Jul. 22—A woman who prosecutors said served as a drug mule for a heroin trafficking organization in Westmoreland County that was conceived of as a way to pay a convicted drug dealer’s legal expenses was herself convicted Wednesday.
A jury deliberated about two hours before finding Sade Franklin, 34, formerly of Harrisburg, guilty of drug delivery, racketeering and conspiracy counts.
Franklin, however, was not in court to hear the verdict. For a time, she appeared to have absconded after court staff and defense attorney Jack Manderino were unable to locate or contact her to return to the courtroom, prompting Common Pleas Judge Tim Krieger to issue an arrest warrant.
Franklin, who left the courthouse when the jury started its deliberations, reappeared about an hour after the verdict was announced. Manderino said he gave court staff an incorrect telephone number for Franklin.
The judge vacated the warrant and ruled Franklin, who lives in Georgia, can remain free on a $100,000 bond pending a sentencing hearing.
Assistant District Attorney Jim Lazar said Franklin could serve a state prison sentence, which includes multiple years behind bars, as a result of her conviction.
Franklin told the judge she is a mother to four children, that she works two jobs and needs to remain free in order to make arrangements for her family.
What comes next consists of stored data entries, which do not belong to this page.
Simulation summary

DFT (r2SCAN) predicts that monoclinic GdY2Sc3O12 (space group Cm, #8) (remark: the magnetic order is undecided) has a highest magnetic moment on any atom of 6.88 μ_B, a magnetic polarization J of 0.36 T and an energetic preference for ferromagnetism over the lowest-lying alternative ordering of -1 meV per magnetic atom.
DFT (r2SCAN) gives tetragonal Ni6Hf3Si8 (space group P4/mmm, #123) a density of 7.96 g cm⁻³, an energy relative to competing phases of 4 meV atom⁻¹, a cohesive energy per atom of 5.65 eV atom⁻¹ and an electronic density of states at the Fermi level N(E_F) of 0.43 per eV per atom.
DFT (r2SCAN) gives SbB3O6 (space group Cc) a heat of formation of -2.23 eV atom⁻¹.
DFT (r2SCAN) predicts that hexagonal AlW2Ti2C3 (space group P-6m2, #187) has an average volume per atom of 11.7 Å3/atom.
DFT (r2SCAN) predicts that the (01-15) surface of rhombohedral Sc4P3 (space group R-3m, #166) has an electron work function of 3.54 eV.
hybrid DFT (HSE06) gives orthorhombic Ba12H5I12F7 (space group P222, #16) an average volume per atom of 29.4 Å3/atom.
DFT (r2SCAN) gives the (101) surface of orthorhombic IrOsY (space group Imma, #74) a γ_surf of 2.09 J m⁻².
r²SCAN+rVV10 gives monoclinic Hf2Sc5CsS12 (space group C2/m, #12) a modulus of rigidity (G) of 22 GPa and a modulus of elasticity of 55 GPa.
DFT (r2SCAN) gives orthorhombic Zr3MgCeN6 (space group Cmc21, #36) a modulus of rigidity (G) of 107 GPa and a modulus of elasticity of 272 GPa.
DFT (r2SCAN) predicts that monoclinic As2O5 (space group P21/c, #14) has a theoretical band-gap energy of 2.12 eV.
DFT (r2SCAN) gives monoclinic Nb3Ru7O20 (space group P2/c, #13) (remark: the magnetic order is undecided) a magnetization M of 0.06 μB/atom.
hybrid DFT (HSE06) gives Ag3CuAl4Ge4S16 (space group P-4) a magnetization M of 0.00 μB/atom.
r²SCAN+rVV10 predicts that the (100) surface of monoclinic CuH2S4 (space group C2/m, #12) has an electron work function of 5.18 eV.
G0W0@r²SCAN (with r²SCAN's spin-orbit coupling added) predicts that rhombohedral Ca3GeSe3S (space group R3m, #160) has a theoretical direct bandgap E_g,dir (G0W0 with SOC) of 2.70 eV and a theoretical difference between the direct and fundamental band gaps (G0W0+SOC) of 0.11 eV.
DFT (r2SCAN) gives Ti3CO2 (space group Fddd) a magnetization M of 0.00 μB/atom.
DFT (r2SCAN) gives LiMgHf2B6 (space group R3m) a heat of formation of -0.68 eV atom⁻¹.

DFT results

Calculations on MgMoN2 (space group P63/mmc, #194) with WC yield a calculated band gap of 0.7 eV.
Calculations on Na2La4Ta2S11O (space group P1, #1) (at 3 GPa) with HSE06 yield a calculated band gap of 2.2 eV.
With optB88-vdW+U, we obtain for CsNa2CeCl6 (space group R3, #146) a calculated band gap of 4.6 eV.
Calculations on Cu2InAlO4 (space group P2/m) with HSE06 yield a calculated band gap of 2.5 eV.
Calculations on CsSnTeS2 (space group P1, #1) with PBEsol yield a calculated band gap of 1.1 eV.
Calculations on Sc2O2Te (space group P-3m1, #164) with AM05 yield a calculated band gap of 0.0 eV.
With TPSSh, we obtain for ordered In0.5Al0.5Sb (space group P-4m2, #115) (+2% biaxial strain in the (001) plane) a calculated band gap of 1.0 eV.
Calculations on Ti4RhAu3 (space group I4/mmm, #139) with HSE12 yield a calculated band gap of 0.0 eV.
With DD-r2SCANH, we obtain for ZnGa2Te4 (space group P-42m, #111) a calculated band gap of 1.5 eV. Measurements on ZnGa2Te4 (defect chalcopyrite, I-4) find a band gap of 1.35 eV (298 K, structure uncertain).
Calculations on Ir3Ni (space group P-6m2, #187) with HSE06 yield a calculated band gap of 0.0 eV.
Calculations on CsCl-type CsI (space group Pm-3m, #221) (at 0.5 GPa) with PBEsol yield a calculated band gap of 4.0 eV. Experimentally, CsI (Pm-3m) at ambient pressure has a band gap of 6.2 eV.
Calculations on NbMo2Al9 (space group Fmmm, #69) with HISS yield a calculated band gap of 0.0 eV.
With HSE12, we obtain for BeCu2GeS4 (space group I-42m, #121) a calculated band gap of 2.2 eV.
With evGW0@r2SCAN, we obtain for BeGeAs2 (space group I-42d, #122) a calculated band gap of 1.4 eV.
Calculations on Ca4SeTe3 (space group Cmmm) with CAM-B3LYP yield a calculated band gap of 5.1 eV.
Calculations on TaMoSi (space group Fmmm) with HISS yield a calculated band gap of 0.0 eV.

Simulation summary

Al2BaSn2 (I4/mmm), neutral barium-site vacancy (V_Ba), 25-atom cell by DFT (LDA) -> density of states N(E) averaged over approximately EF ± 0.4 eV 0.403 states/eV per atom
Al5Co2Ti (I4/mmm) by DFT (LDA) -> density of states N(E) averaged over approximately EF ± 0.4 eV 0.504 states/eV per atom
Ag9Cu3Sn4 (Pm) by DFT-HSE06 (remark: doubtful) -> density of states N(E) averaged over approximately EF ± 0.4 eV 0.246 states/eV per atom
AlHf3N (Cmcm), selenium dopant on a nitrogen site (Se_N), 1 in 6 by DFT-PBEsol -> density of states N(E) averaged over approximately EF ± 0.4 eV 0.492 states/eV per atom
VHf2NbO8 (Cmm2) by DFT-r2SCAN -> density of states N(E) averaged over approximately EF ± 0.4 eV 0.096 states/eV per atom, spin polarisation near the Fermi level 97.30 %, largest single-site spin moment (m_max) 1.777 μ_B
Ag10In3Sb2Sn (Pm), neutral oxygen at an interstitial site (O_i), 32-atom cell by OFR2 -> density of states N(E) averaged over approximately EF ± 0.4 eV 0.304 states/eV per atom
TaV2W3 (P4/mmm), rhenium dopant on a tungsten site (Re_W) (next to 8 V and 6 W), 1 in 12 by r2SCAN-L -> density of states N(E) averaged over approximately EF ± 0.4 eV 0.780 states/eV per atom
AuBa4Cu2 (C2/m) by r2SCAN+SOC -> density of states N(E) averaged over approximately EF ± 0.4 eV 0.766 states/eV per atom
MoRe2Ti5 (Pmm2) by DFT-r2SCAN -> density of states N(E) averaged over approximately EF ± 0.4 eV 1.169 states/eV per atom, G_Hill 73.20 GPa, E_Hill 192.1 GPa, mixing energy relative to Ti5Mo3 and Ti5Re3 in the Pmm2 structure -18.34 meV/atom, VRH Poisson's ratio 0.312, longitudinal acoustic velocity (polycrystalline average) 5.396 km/s
Y3Sb2S (P-3m1), Sn substituting for Sb, 1 in 8 by r2SCAN+rVV10+SOC -> density of states N(E) averaged over approximately EF ± 0.4 eV 0.266 states/eV per atom
Al4Co2Mn (R-3m) by DFT-HSE06 -> density of states N(E) averaged over approximately EF ± 0.4 eV 0.300 states/eV per atom, largest single-site spin moment (m_max) 3.636 μ_B
HfW3N2 (P4mm), Bi substituting for W (site 3 of 3), 8.33% Bi by r2SCAN+SOC -> density of states N(E) averaged over approximately EF ± 0.4 eV 0.302 states/eV per atom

Calculated properties

## CaPt2In2 in P21/m, #11
r²SCAN results
average volume per atom: 22 Å^3/atom

## Mg3IO6 in R-3, #148
r²SCAN results
average volume per atom: 12 Å^3/atom

## CsCuNiCl6 in C2, #5
r²SCAN+U+rVV10 results
average volume per atom: 28 Å^3/atom

## C11H18O3S2 in C2, #5
r²SCAN+rVV10 results
average volume per atom: 9 Å^3/atom

## YAgSeS in Cmm2, #35
r²SCAN results
average volume per atom: 23 Å^3/atom

## Tl3BiTe in P21/m, #11
r²SCAN+rVV10 results
average volume per atom: 34 Å^3/atom

## NaCeP2S6 in P-1
r²SCAN results
average volume per atom: 24 Å^3/atom

## NaNpCl6 in C2/m, #12
r²SCAN+rVV10 results
average volume per atom: 28 Å^3/atom

## NaTlIn2Br8 in R32, #155
r²SCAN+rVV10 results
average volume per atom: 34 Å^3/atom

## CaCuHg2F8 in P-1
r²SCAN+U results
average volume per atom: 14 Å^3/atom

## CaCd2In in Cmcm, #63
r²SCAN results
average volume per atom: 25 Å^3/atom

## ScGa2MoO6 in C2/c, #15
r²SCAN+U results
average volume per atom: 12 Å^3/atom

## Mg6Pd2Sn in Immm, #71
r²SCAN results
average volume per atom: 20 Å^3/atom

## NaLi2In6 in Immm, #71
r²SCAN results
average volume per atom: 24 Å^3/atom

## CuMn4O8 in C2/m, #12
r²SCAN+U results
average volume per atom: 12 Å^3/atom

## Ta2CSe2 in R-3m
r²SCAN+rVV10 results
average volume per atom: 17 Å^3/atom

## Ba4AgF10 in R-3m
r²SCAN results
average volume per atom: 18 Å^3/atom

## Ba2AgGa4Al3 in P-4m2, #115
r²SCAN results
average volume per atom: 23 Å^3/atom

## Li2MnNpO6 in P1, #1
r²SCAN+U results
average volume per atom: 11 Å^3/atom

## SrHgCd2F8 in Pmmm
r²SCAN results
average volume per atom: 14 Å^3/atom

## RhIrCu in P63mc, #186
r²SCAN results
average volume per atom: 13 Å^3/atom

## Cs2KLuCl6 in Fm-3m, #225
r²SCAN+rVV10 results
average volume per atom: 33 Å^3/atom

## NaFeAlH6 in P312, #149
r²SCAN results
average volume per atom: 9 Å^3/atom

## Ba2PbNpO6 in C2/m, #12
r²SCAN+U results
average volume per atom: 17 Å^3/atom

DFT results

[DFT-HSE06] Ru3CdAl4 [Pmmm, orthorhombic]: density of states within about 0.2 eV of the Fermi level = 0.240 states/eV per atom
[DFT-PBEsol] ZrInSi2 [P4/mmm, tetragonal], keeping the ZrInAl2 lattice: resistivity times mean free path, ρλ (along c) = 8.915 10⁻¹⁶ Ω m²
[DFT-PBEsol] Rh2PtNiAl4 [R-3m, rhombohedral]: energy of formation = -0.9 eV/atom
[DFT-PBEsol] Fr2CsK3Cl6 [C2/m]: lowest optical phonon at the zone centre (negative if imaginary) = 36.71 cm⁻¹, mean electronic relative permittivity = 2.525, long-wavelength refractive index (mean over directions) = 1.589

Computed values

| compound | space group | functional | result |
|---|---|---|---|
| La6Cu6O17 | P312 | DFT (r2SCAN) | shear modulus 50.7 GPa; Young's modulus 135 GPa; Poisson ratio 0.33; density 6.10 g/cm³; hydrostatic bulk modulus 129 GPa; universal anisotropy index 0.23 |
| Sr2Cu3AgGa4 | P-4m2 | DFT (r2SCAN) | nearest neighbours (Cu–Ga) 2.52 Å; nearest neighbours (Ag–Ga) 2.57 Å; nearest neighbours (Sr–Ga) 3.30 Å |
| triclinic C₃H₁₅Mo₃N₃S₄ | P1̄ | r²SCAN+rVV10 | electron mass (at 12° from a) 8.4 m_e; electron mass (at 18° from [111]) 12 m_e; electron mass (at 9° from [01−1]) 18 m_e |
| rhombohedral CaPd₂Sb | R3̄m | DFT (r2SCAN) | electrons per atom (filled shells, Pd 4d) 9.5; band centre from the Fermi level (filled shells, Pd 4d) -3.05 eV; electrons per atom (filled shells, Sb 5s) 1.6; band centre from the Fermi level (filled shells, Sb 5s) -10.08 eV; electrons per atom (filled shells, Sb 5p) 3.9; band centre from the Fermi level (filled shells, Sb 5p) -3.40 eV |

BaHf(BO$_3$)$_2$ (R$\bar{3}$, rhombohedral) (temperature: 300) was studied in r²SCAN, where its fractional four-phonon contribution to the inverse lifetime of heat-carrying phonons at 300 K from Boltzmann transport theory at the r2SCAN level equals 34 %.
Within r²SCAN, Cs$_3$Pt$_2$Ge$_2$Br (Cmcm, orthorhombic) is found to have a total magnetic moment per atom of 0.00 Bohr magnetons per atom.
Within r²SCAN, Li$_2$ZnSiTe$_4$ (I$\bar{4}$2m, tetragonal) is found to have an optical dielectric constant of 6.53.
kappa-Ga2O3 (Pna21) was studied in r²SCAN, where its V/N equals 10.2 Å3/atom. In the lab, Ga2O3 (C2/m) shows a volume of 10.44 Å³/atom (273 K, diffraction).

formula & symmetry & functional & result \\
\hline
SrBe2F6 & C2/c & r2SCAN & mean electron mass 0.58 m_e \\
ScFe4Al & #216 & r2SCAN & absorption of a small sphere in water (400 to 700 nm) 16 μm²/μm³; absorption of a small sphere in water (700 to 1350 nm) 5.1 μm²/μm³ \\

“I am not running. I will be back for the sentencing,” Franklin said.
Prosecutors contended Franklin made at least four trips into Westmoreland County over four months in 2016 to delivery heroin bought in Patterson, N.J. The drugs were brought to convicted dealer Chauncy Bray, 31, of Jeannette, as part of a scheme to raise money for a another convicted drug dealer serving 30 years in prison to hire an appeals lawyer.
At least three transactions took place in the parking lot in front of a Buffalo Wild Wings restaurant in Hempfield, according to the prosecution.
Bray testified Tuesday that Franklin brought him about 180 bricks of heroin to sell at the behest of James Moore. Bray and Moore, 34, were among more than two dozen people charged in 2011 with operating a multi-million-dollar crack cocaine ring in Westmoreland County.
Bray testified against Moore at his 2013 trial.
The prosecution claimed Moore, who in 2016 was an inmate at the SCI-Smithfield, Huntingdon County, met with Franklin in person and contacted her by phone and email to arrange the drug deals with Bray.
“This was an interstate drug trafficking network with the goal to get himself out of jail,” Lazar told jurors in his closing argument.
Franklin did not testify during the two-day trial. A recorded confession she gave to police in 2017 was played for jurors.
Manderino asked jurors to find Franklin not guilty because there was no physical evidence that supported the charges. Drugs from the suspected trafficking operation were never recovered by police. Manderino also claimed Bray could not be trusted.
“It was utterly unbelievable. Every time he gets in trouble, he turns around and blames other people,” Manderino said.
Drug charges filed against Bray and Moore related to the 2016 trafficking allegations are still pending.